One of the long-standing conventions on the web is that automated search engine crawlers should follow a set of rules about what pages they should and should not visit and index. For many crawlers or
bots, all you have to do is properly setup your robots.txt file, and viola, you control what the
bot will and will not visit. The GoogleBot tends to behave well according to what is in the robots.txt file, but there are others, specifically BingBot that do not.
It seems that as far back as 2012, the BingBot has had webmasters complaining about how it ignores their robots.txt files.
I have a site that uses Magento’s layered navigation to filter the products on each category page, similar to what you would see at Amazon or Best Buy. However, when all those layers are crawled by a crawler, it results in a lot of duplicate information in the indexes of Google and Bing. In addition, it creates unnecessary load on the web servers for pages that the vast majority of visitors never visit.

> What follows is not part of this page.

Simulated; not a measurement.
{"formula": "Cs2SrNb2O7", "space_group": "C2/m", "property": "relaxed structure and formation energy", "method": {"name": "r²SCAN", "program": "dft", "known_error": "On oxides and halides in our tests, it missed measured formation enthalpies by 0.07 eV per atom and volumes by 1% on average. Its competing phases and elements may have used any of our builds. Put on one zero, their energies agreed within 0.13 meV per atom in nine of ten, but about one magnetic run in fifty ended in another state."}, "notes": ["The hull is built from a list of measured and predicted phases of these elements, in the same method. Most of those were relaxed by a learned potential and then loosely by DFT, which in a few left the potential's cell as it was.", "In our tests the cohesive energies of 22 transition metals missed by 0.4 eV per atom on average, and a compound carries its elements' errors in proportion.", "A label such as O1 counts that element's sites, in the structure's order.", "The formation energy is relative to bcc Cs, fcc Sr (ferromagnetic in r²SCAN, unlike the real metal; the moments lower that metal by about 8 meV per Sr atom), bcc Nb and O₂ molecules.", "Our list of phases has no other structure of this formula, so none was compared.", "The gap in r²SCAN is typically 20 to 30% too narrow, by our tests."], "values": {"formation_energy_eV_per_atom": -2.838, "energy_above_hull_meV_per_atom": 0, "cohesive_energy_eV_per_atom": 5.83, "band_gap_eV": 2.16, "gap_is_direct": false, "least_direct_gap_eV": 2.75, "density_g_per_cm3": 5.54, "volume_Å3_per_atom": 16.28, "magnetic_order": "none", "dimensions_of_bonding": 3, "is_polar": false, "nearest_neighbours_Å": {"Nb–O": 1.85, "Sr–O": 2.76, "Cs–O": 2.9}, "neighbours": {"Cs": "9 O (4 at 2.90 to 2.95 and 5 at 3.32 to 3.50 Å)", "Sr": "12 O (4 at 2.76, 4 at 2.78 and 4 at 2.86 Å) [SrO₁₂ cuboctahedron]", "Nb": "6 O at 1.85 to 2.09 Å [NbO₆ octahedron, uneven bonds, angles 84 to 97°]", "O1": "2 Nb at 2.08 Å (180° apart) and 4 Sr at 2.86 Å", "O2": "1 Nb at 1.85 Å and 5 Cs (4 at 2.90 to 2.95 and 1 at 3.50 Å)", "O3": "2 Nb at 1.97 and 2.09 Å (169° apart), 2 Sr at 2.76 and 2.78 Å and 2 Cs at 3.32 and 3.36 Å"}, "shortest_distances_of_other_pairs_Å": {"Sr–Nb": 3.47, "Cs–Nb": 3.75}, "lowest_mixture_of_other_formulas": [{"formula": "CsSr2Nb3O10", "space_group": "P4/mmm", "share_of_atoms": 0.667, "formation_energy_eV_per_atom": -3.068, "structure_is_from": "the Materials Project"}, {"formula": "Cs3NbO4", "space_group": "Pnma", "share_of_atoms": 0.333, "formation_energy_eV_per_atom": -2.375, "structure_is_from": "Alexandria"}], "energy_above_that_mixture_meV_per_atom": -1}, "structure": {"cell": {"a": 5.715, "b": 5.71, "c": 12.297, "beta": 103.19}, "sites": [["Cs", "4i", 0.1918, 0, 0.3804], ["Sr", "2a", 0, 0, 0], ["Nb", "4i", 0.4019, 0, 0.8266], ["O", "2b", 0, 0.5, 0], ["O", "4i", 0.3389, 0, 0.6725], ["O", "8j", 0.1748, 0.2503, 0.8417]], "relaxed_in": "r²SCAN", "before_relaxation": {"source": "a calculated one from the Alexandria database", "space_group": "C2/m", "cell": {"a": 5.806, "b": 5.796, "c": 12.508, "beta": 102.99}, "sites": [["Cs", "4i", 0.1905, 0, 0.3762], ["Sr", "2a", 0, 0, 0], ["Nb", "4i", 0.3978, 0, 0.8276], ["O", "2b", 0, 0.5, 0], ["O", "4i", 0.3408, 0, 0.6735], ["O", "8j", 0.1764, 0.2505, 0.8427]]}}, "notes_on_the_results": {"notes": ["DFT reaches this structure both by itself and after a learned potential has taken the relaxation's first steps. No distortion of lower symmetry was looked for, except any that an order of spins or orbitals brings, so the crystal may be unstable against one.", "Through its 12 O, Sr shares faces with 4 Sr and 8 Nb, and corners with 4 Sr. Through its 6 O, Nb shares faces with 4 Sr, and corners with 5 Nb (Nb–O–Nb 169 to 180°). That count leaves out Cs.", "The strongest bonds, judged by their lengths, form a three-dimensional network, which would be layers without the Cs–O bonds of 3.50 Å or more.", "The relaxed crystal is itself among the listed phases, one from Alexandria.", "No moments survive from a start with parallel spins.", "The band gap is indirect, from the zone-boundary point k = (0, 1, 0) to Γ. The least direct gap lies at Γ. Here k is in the reciprocal axes of the conventional cell."]}, "run_times": {"relaxation_and_ground_state": ["The learned potential PET-MAD, first guess at the structure, which DFT may not use (12 atoms): 14 s on 4 vCPUs (AMD EPYC).", "r²SCAN single point, 2 runs (12 atoms, 48 k-points, spin-polarised): 28 s each on 4 vCPUs (Intel Xeon).", "r²SCAN relaxation, 2 runs (12 atoms): 9 s (36 k-points, 7 steps) and 24 s (48 k-points, 8 steps) on 4 vCPUs (Intel Xeon).", "r²SCAN relaxation (12 atoms, 192 k-points, 2 steps): 8 s on 16 vCPUs (Intel Xeon).", "r²SCAN single point with band energies (12 atoms, 48 k-points, bands at 106 k-points): 11 s on 16 vCPUs (Intel Xeon).", "r²SCAN single point with band energies (12 atoms, 48 k-points, bands at 11 k-points): 12 s on 4 vCPUs (Intel Xeon).", "Together these used 13 vCPU-minutes."]}}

As a result of Bingbot not following directions, webmasters have a few options, but none are very good. The first is to block all traffic from Bingbot, which would remove you from the search results for Bing, always a bad idea. You could ignore it, spending more on infrastructure to handle the load that Bingbot creates. Or, you could forcibly block BingBot from accessing those URLs that are restricted by robots.txt. It seems that the third option is the best, and is the one to most easily implement in an Apache .htaccess file.